Ms Bancilhon said many people had started online businesses in software, health and fitness, cryptocurrency, coaching, graphic design, education and consultancy.

Businesswoman Nikki Griffiths has just started her research into the profile of female founders and their motivation to start businesses in the South-West.

Ms Griffiths said she had been in that area for more than 20 years and a topic she was really interested in.

"It has never been done before and I am taking it from an ethnography point of view which looks at the culture," she said.

"It has changed quite a lot in the South-West - especially over the last decade - we are seeing more millennials come through who are starting businesses, and more working mums.

"I am interested to see what the data produces at the end."

Ms Griffiths said from her own experience she had seen women starting up e-commerce type businesses.

"It is what I am experimenting with at the moment, I have just started my 10th business, I have a background in IT and now I am doing it with drop shipping.
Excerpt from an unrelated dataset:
4.561, -9.858], [-3.161, 1.854, -9.867], [-0.076, 1.788, -9.775], [-4.639, 4.525, -9.743], [-7.844, 4.523, -7.983], [-6.311, 1.802, -7.962], [-1.564, 4.546, -7.879], [-3.151, 1.829, -7.881], [-0.005, 1.817, -7.858], [-4.715, 4.542, -7.836], [-9.422, 5.432, -7.324], [-7.858, 2.725, -7.332], [-6.303, 5.446, -7.329], [-4.73, 2.708, -7.312], [-3.127, 0.015, -7.295], [-1.586, 2.736, -7.294], [-6.3, 5.452, -5.44], [-7.86, 2.729, -5.443], [-3.144, 5.451, -5.411], [-4.731, 2.718, -5.426], [0.012, -0.005, -5.434], [-1.574, 2.726, -5.411], [-7.86, 4.538, -4.753], [-9.433, 1.815, -4.762], [-4.722, 4.54, -4.762], [-6.298, 1.814, -4.754], [-1.567, 4.544, -4.753], [-3.15, 1.82, -4.75], [-7.864, 4.54, -2.798], [-9.436, 1.816, -2.798], [-4.718, 4.54, -2.798], [-6.291, 1.816, -2.798], [-1.573, 4.54, -2.798], [-3.145, 1.816, -2.798], [-6.291, 5.448, -2.226], [-7.864, 2.724, -2.226], [-3.145, 5.448, -2.226], [-4.718, 2.724, -2.226], [0.0, 0.0, -2.226], [-1.573, 2.724, -2.226], [-6.291, 5.448, -0.334], [-7.864, 2.724, -0.334], [-3.145, 5.448, -0.334], [-4.718, 2.724, -0.334], [0.0, 0.0, -0.334], [-1.573, 2.724, -0.334], [-7.864, 4.54, 0.334], [-9.436, 1.816, 0.334], [-4.718, 4.54, 0.334], [-6.291, 1.816, 0.334], [-1.573, 4.54, 0.334], [-3.145, 1.816, 0.334], [-7.864, 4.54, 2.3], [-9.436, 1.816, 2.3], [-4.718, 4.54, 2.3], [-6.291, 1.816, 2.3], [-1.573, 4.54, 2.3], [-3.145, 1.816, 2.3], [-6.291, 5.448, 2.872], [-7.864, 2.724, 2.872], [-3.145, 5.448, 2.872], [-4.718, 2.724, 2.872], [0.0, 0.0, 2.872], [-1.573, 2.724, 2.872], [-6.294, 5.449, 4.769], [-7.865, 2.726, 4.769], [-3.148, 5.449, 4.768], [-4.721, 2.725, 4.764], [0.0, 0.001, 4.762], [-1.572, 2.725, 4.77], [-7.868, 4.542, 5.436], [-9.434, 1.813, 5.432], [-4.721, 4.539, 5.429], [-6.291, 1.818, 5.432], [-1.57, 4.545, 5.428], [-3.15, 1.819, 5.428], [-1.564, 4.548, 7.39], [-4.722, 4.536, 7.393], [-3.151, 1.819, 7.393], [-9.43, 1.809, 7.396], [-6.29, 1.819, 7.397], [-7.872, 4.542, 7.402], [-1.567, 2.728, 7.939], [-3.146, 5.445, 7.947], [-6.296, 0.0, 7.959], [-7.864, 2.727, 7.97], [-4.722, 2.725, 7.977], [-9.436, 0.002, 8.001], [-1.562, 2.734, 9.816], [-3.148, 5.44, 9.838], [-6.297, -0.001, 9.847], [-7.862, 2.73, 9.862], [-4.722, 2.726, 9.895], [-0.006, 0.002, 9.928], [-3.112, 1.811, 10.488], [-4.726, 4.566, 10.54], [-6.312, 1.8, 10.553], [-1.598, 4.52, 10.555], [-0.007, 1.847, 10.568], [-7.845, 4.534, 10.591], [-2.587, 1.54, 12.896], [-9.399, 2.342, 13.01], [-4.619, 2.702, 13.11], [-4.632, 5.022, 13.033], [-6.705, 1.627, 13.038], [-2.006, 4.232, 13.032], [-7.46, 4.313, 13.07], [-0.04, 0.027, 13.369], [-6.144, 0.056, 14.97], [-4.166, 1.518, 15.175], [-1.549, 0.506, 15.298], [-8.247, 1.083, 15.448], [-9.204, 3.811, 15.469], [-6.367, 3.228, 15.48], [-1.884, 2.78, 15.81], [-3.771, 4.271, 15.774], [-5.938, 1.026, 17.232], [-7.844, 2.711, 17.327], [-0.561, 1.672, 17.705], [-3.369, 2.23, 17.735], [-8.185, 4.988, 17.864], [-1.551, 4.434, 17.697], [-3.73, 5.368, 17.981], [-5.669, 3.791, 18.239], [-7.536, 1.781, 19.525], [-0.053, 0.177, 19.764], [-2.216, 1.119, 20.054], [-5.056, 0.565, 19.91], [-0.351, 3.306, 19.968], [-3.259, 3.874, 19.986], [-5.449, 2.881, 20.464], [-7.345, 4.592, 20.715], [-9.355, 1.233, 21.911]]}, "structure_relaxed_in_r2scan": {"lattice_angstrom": [[0.0, 5.448, 0.0], [-9.436, 0.0, 0.0], [-3.68, -2.128, 37.161]], "species": ["Si", "Pt", "Pt", "Pt", "Pt", "Pt", "Si", "Pt", "Pt", "Pt", "Pt", "Pt", "Si", "Si", "N", "N", "N", "N", "N", "N", "Ga", "Ga", "Ga", "Ga", "Ga", "Ga", "N", "N", "N", "N", "N", "N", "Al", "Al", "Al", "Al", "Al", "Al", "N", "N", "N", "N", "N", "N", "Ga", "Ga", "Ga", "Ga", "Ga", "Ga", "N", "N", "N", "N", "N", "N", "Al", "Al", "Al", "Al", "Al", "Al", "N", "N", "N", "N", "N", "N", "Ga", "Ga", "Ga", "Ga", "Ga", "Ga", "N", "N", "N", "N", "N", "N", "Al", "Al", "Al", "Al", "Al", "Al", "N", "N", "N", "N", "N", "N", "Ga", "Ga", "Ga", "Ga", "Ga", "Ga", "N", "N", "N", "N", "N", "N", "Al", "Al", "Al", "Al", "Al", "Al", "N", "N", "N", "N", "N", "N", "Ga", "Ga", "Ga", "Ga", "Ga", "Ga", "Pt", "Pt", "Si", "Pt", "Pt", "Pt", "Pt", "Si", "Si", "Pt", "Pt", "Pt", "Pt", "Pt", "Si", "Pt", "Pt", "Si", "Pt", "Pt", "Pt", "Pt", "Si", "Pt", "Pt", "Si", "Pt", "Pt", "Pt", "Pt", "Si", "Pt", "Pt"], "cartesian_positions_angstrom": [[-7.566, 4.993, -15.451], [-0.312, 3.894, -14.93], [-3.095, 4.384, -14.77], [-1.215, 1.142, -14.853], [-7.973, 1.759, -14.637], [-5.459, 0.6, -14.438], [-3.298, 2.083, -14.194], [-7.354, 4.135, -13.299], [-0.062, 0.217, -12.568], [-4.921, 2.81, -12.561], [-1.446, 3.087, -12.563], [-3.262, 0.321, -12.485], [-8.608, 2.386, -12.337], [-5.52, 5.148, -12.248], [-7.969, 2.627, -10.64], [-6.168, 5.413, -10.604], [-9.401, 0.004, -10.47], [-4.756, 2.75, -10.445], [-1.586, 2.751, -10.461], [-3.12, 0.028, -10.377], [-7.833, 4.5, -9.994], [-6.316, 1.797, -9.94], [-1.546, 4.554, -9.859], [-3.161, 1.85, -9.861], [-0.078, 1.784, -9.776], [-4.634, 4.519, -9.739], [-7.842, 4.518, -7.982], [-6.313, 1.798, -7.953], [-1.561, 4.543, -7.87], [-3.151, 1.831, -7.87], [-0.007, 1.813, -7.853], [-4.715, 4.539, -7.827], [-9.419, 5.428, -7.326], [-7.86, 2.722, -7.333], [-6.304, 5.442, -7.328], [-4.732, 2.707, -7.311], [-3.126, 0.014, -7.298], [-1.585, 2.735, -7.292], [-6.298, 5.45, -5.435], [-7.86, 2.727, -5.439], [-3.142, 5.448, -5.41], [-4.73, 2.716, -5.422], [0.014, -0.007, -5.432], [-1.574, 2.723, -5.407], [-7.86, 4.536, -4.753], [-9.432, 1.812, -4.763], [-4.721, 4.539, -4.764], [-6.298, 1.813, -4.754], [-1.566, 4.542, -4.755], [-3.15, 1.816, -4.752], [-7.864, 4.54, -2.798], [-9.436, 1.816, -2.798], [-4.718, 4.54, -2.798], [-6.291, 1.816, -2.798], [-1.573, 4.54, -2.798], [-3.145, 1.816, -2.798], [-6.291, 5.448, -2.226], [-7.864, 2.724, -2.226], [-3.145, 5.448, -2.226], [-4.718, 2.724, -2.226], [0.0, 0.0, -2.226], [-1.573, 2.724, -2.226], [-6.291, 5.448, -0.334], [-7.864, 2.724, -0.334], [-3.145, 5.448, -0.334], [-4.718, 2.724, -0.334], [0.0, 0.0, -0.334], [-1.573, 2.724, -0.334], [-7.864, 4.54, 0.334], [-9.436, 1.816, 0.334], [-4.718, 4.54, 0.334], [-6.291, 1.816, 0.334], [-1.573, 4.54, 0.334], [-3.145, 1.816, 0.334], [-7.864, 4.54, 2.3], [-9.436, 1.816, 2.3], [-4.718, 4.54, 2.3], [-6.291, 1.816, 2.3], [-1.573, 4.54, 2.3], [-3.145, 1.816, 2.3], [-6.291, 5.448, 2.872], [-7.864, 2.724, 2.872], [-3.145, 5.448, 2.872], [-4.718, 2.724, 2.872], [0.0, 0.0, 2.872], [-1.573, 2.724, 2.872], [-6.294, 5.452, 4.767], [-7.863, 2.728, 4.767], [-3.147, 5.45, 4.766], [-4.722, 2.727, 4.761], [0.002, 0.003, 4.759], [-1.572, 2.726, 4.767], [-7.868, 4.544, 5.434], [-9.432, 1.814, 5.429], [-4.723, 4.54, 5.427], [-6.291, 1.82, 5.434], [-1.567, 4.548, 5.424], [-3.151, 1.822, 5.424], [-1.564, 4.555, 7.383], [-4.726, 4.54, 7.388], [-3.155, 1.827, 7.385], [-9.43, 1.813, 7.39], [-6.29, 1.823, 7.397], [-7.872, 4.549, 7.398], [-1.568, 2.733, 7.93], [-3.148, 5.452, 7.937], [-6.297, 0.005, 7.967], [-7.865, 2.733, 7.97], [-4.725, 2.732, 7.985], [-9.435, 0.008, 8.002], [-1.564, 2.74, 9.801], [-3.151, 5.448, 9.819], [-6.3, 0.005, 9.855], [-7.864, 2.738, 9.857], [-4.724, 2.735, 9.903], [-0.002, 0.012, 9.929], [-3.114, 1.815, 10.482], [-4.723, 4.578, 10.549], [-6.315, 1.808, 10.562], [-1.6, 4.53, 10.527], [-0.01, 1.859, 10.564], [-7.848, 4.538, 10.604], [-2.593, 1.532, 12.887], [-9.422, 2.36, 13.007], [-4.594, 2.708, 13.13], [-4.647, 5.021, 13.044], [-6.693, 1.672, 13.051], [-2.031, 4.237, 12.974], [-7.514, 4.35, 13.104], [-0.102, 0.052, 13.39], [-6.16, 0.062, 14.966], [-4.186, 1.502, 15.196], [-1.598, 0.47, 15.316], [-8.262, 1.076, 15.4], [-9.252, 3.787, 15.487], [-6.403, 3.236, 15.489], [-1.914, 2.753, 15.88], [-3.803, 4.245, 15.792], [-5.94, 1.032, 17.24], [-7.844, 2.688, 17.347], [-0.555, 1.667, 17.683], [-3.405, 2.204, 17.776], [-8.176, 4.983, 17.822], [-1.555, 4.421, 17.749], [-3.735, 5.325, 17.989], [-5.685, 3.797, 18.277], [-7.475, 1.734, 19.528], [-0.016, 0.137, 19.735], [-2.162, 1.088, 20.039], [-4.997, 0.555, 19.924], [-0.289, 3.26, 19.951], [-3.222, 3.843, 20.03], [-5.407, 2.862, 20.497], [-7.29, 4.549, 20.693], [-9.226, 1.169, 21.88]]}}], "notes_on_the_results": {"notes": ["the search could add or remove atoms at the chemical potentials given, as if from a reservoir, and the interface energy includes what that gained; had the two crystals been their only source, with pure elements left over or the alloy's proportions shifted, the same cells would give 1.22 J/m², or less if those elements reacted in turn"]}, "run_times": ["structure search with the learned potential PET-MAD, 2 runs (155 to 162 atoms): 704 to 788 s each on 16 vCPUs (AMD EPYC).", "r²SCAN relaxation in our DFT code, 2 runs (155 to 162 atoms): 407 to 754 s each on 16 vCPUs (Intel Xeon).", "r²SCAN single point in our DFT code (162 atoms): 2,069 s on 16 vCPUs (Intel Xeon).", "r²SCAN single point in our DFT code (155 atoms): 368 s on 16 vCPUs (Intel Xeon)."]}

"The technology is really fantastic, drop shipping is from manufacturer to customer, so you do not carry stock.

"We are seeing a lot more women starting coaching businesses as well, but what I am really interested in is why so many women are starting businesses."

Ms Griffiths said while she has an idea why people were starting businesses she was keeping an open mind because it might not be the answer.

"From my own personal experience, because I have run large networking groups, a lot has to do with fly-in-fly-out husbands and wives wanting something of their own.

"We are also looking at second incomes, since the economy in WA has declined rapidly a lot of women are coming up with some great ideas they want to produce.

"Some of the businesses may be side hustles, these women may already have jobs, but they are doing all these side businesses."